I think the transpose is just to make the product typecheck. That is, since points are stored as row vectors, one must be transposed into a column to enable taking a product.

Can someone explain the +tN portion of this?

@sushain. Correct y^Tx is the matrix product of the 1x3 vector y^T and 3x1 vector x, which is the dot product.

@azwarens: Remember, points on the line are all points x such that N^Tx = c.

The direction from P directly toward the line is the opposite of the normal: -N. Therefore the value of t such that x=P-tN produces a point that satisfies N^Tx = c gives the distance from the point to the line.

So does this mean that N^T(p+tN)=c should be N^T(p-tN)=c in the slides above?

@tap22sf. Either is fine. Note that with the equation on the slide, you'd just solve for a negative value of t. However, I agree that it would have been a little more clear had I gone with the P-tN formulation on the slide.

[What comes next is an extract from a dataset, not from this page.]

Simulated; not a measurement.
{"formula": "C14H17NO2", "space_group": "P2_1", "property": "Bader charges", "method": {"name": "r²SCAN+rVV10, with Bader's analysis of the density", "program": "our DFT code", "known_error": "In our tests on over 100 crystals, our DFT code's and VASP's mean charges of an element differed by 0.01 e in the median, and by about 0.3 e at most, in perchlorates, where our DFT code's match a calculation with all the electrons."}, "notes": ["Sites are numbered by element in the order of the structure's list, and are given only where an element's atoms differ by 0.05 e or more.", "A Bader charge is not an oxidation state: in a salt it's usually smaller, and in an alloy it also counts how the atoms share the space.", "Our own script averages the atoms' charges, and gives any maximum of the density on a bond between two like atoms of a non-metal or metalloid to those atoms.", "The remaining notes are on the crystal's structure and ground state.", "In a crystal of molecules, the gap in r²SCAN+rVV10 was typically 35 to 45% narrower than by G₀W₀ in our tests."], "structure": {"cell": {"a": 7.388, "b": 8.125, "c": 10.024, "beta": 106.43}, "sites": [["C", "2a", 0.0236, 0, 0.0614], ["C", "2a", 0.0227, 0.5725, 0.7169], ["C", "2a", 0.0774, 0.5824, 0.8614], ["C", "2a", 0.133, 0.9765, 0.3497], ["C", "2a", 0.13, 0.6569, 0.6295], ["C", "2a", 0.1788, 0.9046, 0.129], ["C", "2a", 0.2329, 0.8918, 0.2732], ["C", "2a", 0.2202, 0.9319, 0.7278], ["C", "2a", 0.2543, 0.5363, 0.5749], ["C", "2a", 0.3441, 0.1784, 0.8763], ["C", "2a", 0.3753, 0.0617, 0.766], ["C", "2a", 0.4119, 0.3645, 0.308], ["C", "2a", 0.4267, 0.4882, 0.1975], ["C", "2a", 0.4578, 0.7237, 0.6936], ["H", "2a", 0.0166, 0.51, 0.0512], ["H", "2a", 0.0299, 0.7183, 0.5418], ["H", "2a", 0.1774, 0.9692, 0.4624], ["H", "2a", 0.1993, 0.6562, 0.913], ["H", "2a", 0.183, 0.4903, 0.4716], ["H", "2a", 0.1993, 0.2238, 0.8484], ["H", "2a", 0.2574, 0.8409, 0.0685], ["H", "2a", 0.2988, 0.4338, 0.6487], ["H", "2a", 0.2678, 0.3194, 0.2902], ["H", "2a", 0.3531, 0.8173, 0.3275], ["H", "2a", 0.3226, 0.5857, 0.1894], ["H", "2a", 0.3544, 0.1317, 0.6686], ["H", "2a", 0.3722, 0.1163, 0.9769], ["H", "2a", 0.3938, 0.4285, 0.0953], ["H", "2a", 0.4389, 0.284, 0.8883], ["H", "2a", 0.4565, 0.4226, 0.4106], ["H", "2a", 0.4818, 0.1407, 0.218], ["O", "2a", 0.0542, 0.9661, 0.7165], ["O", "2a", 0.4144, 0.6308, 0.5695], ["N", "2a", 0.2709, 0.7776, 0.7014]], "relaxed_in": "r²SCAN+rVV10", "starting_structure": "a measured one from the Crystallography Open Database"}, "values": {"mean_charges_e": {"C": 0.21, "H": 0.04, "O": -1.17, "N": -1.26}, "charges_of_unlike_sites_e": {"C1": -0.04, "C2": -0.03, "C3": -0.03, "C4": -0.04, "C5": 0.37, "C6": -0.05, "C7": -0.03, "C8": 1.49, "C9": 0.46, "C10": -0.02, "C11": 0.03, "C12": 0.02, "C13": 0.02, "C14": 0.84, "H1": 0.08, "H2": 0.05, "H3": 0.04, "H4": 0.04, "H5": 0.11, "H6": 0.06, "H7": 0.02, "H8": 0.01, "H9": 0.06, "H10": 0.06, "H11": 0.02, "H12": 0.02, "H13": 0.0, "H14": 0.0, "H15": -0.01, "H16": 0.04, "H17": 0.02, "O1": -1.24, "O2": -1.11}, "mean_basin_volumes_Å3": {"C": 9.1, "H": 6.7, "O": 16.4, "N": 10.7}}, "ground_state": {"method": "r²SCAN+rVV10", "program": "our DFT code", "energy_above_hull_meV_per_atom": 150, "magnetic_order": "none"}, "notes_on_the_results": {"notes": ["The remaining notes are on the crystal's structure and ground state.", "Its volume ends 8% smaller than in the measured structure from which it began. The calculation leaves out thermal and zero-point expansion."]}, "run_times": {"this_property": ["Our DFT code, r²SCAN+rVV10 single point with Bader charges (68 atoms, 72 k-points): 23 s on 16 vCPUs (AMD EPYC)."]}}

Wouldn't $$d = |(p - x_0)^TN|$$ be a cleaner solution? We just project the $p$ vector onto the normal and check its magnitude.

What exactly is the x vector in this equation representing?

@m11 I think the x vector represents points on the line represented as vectors. So any x such that NˆTx=c is on the line

didn't get email notification...@kayvonf thank you that makes sense!

Just to check my understanding of this thread, does t represent the distance between p and the line, and does p - tN equal the "closest point" on the line?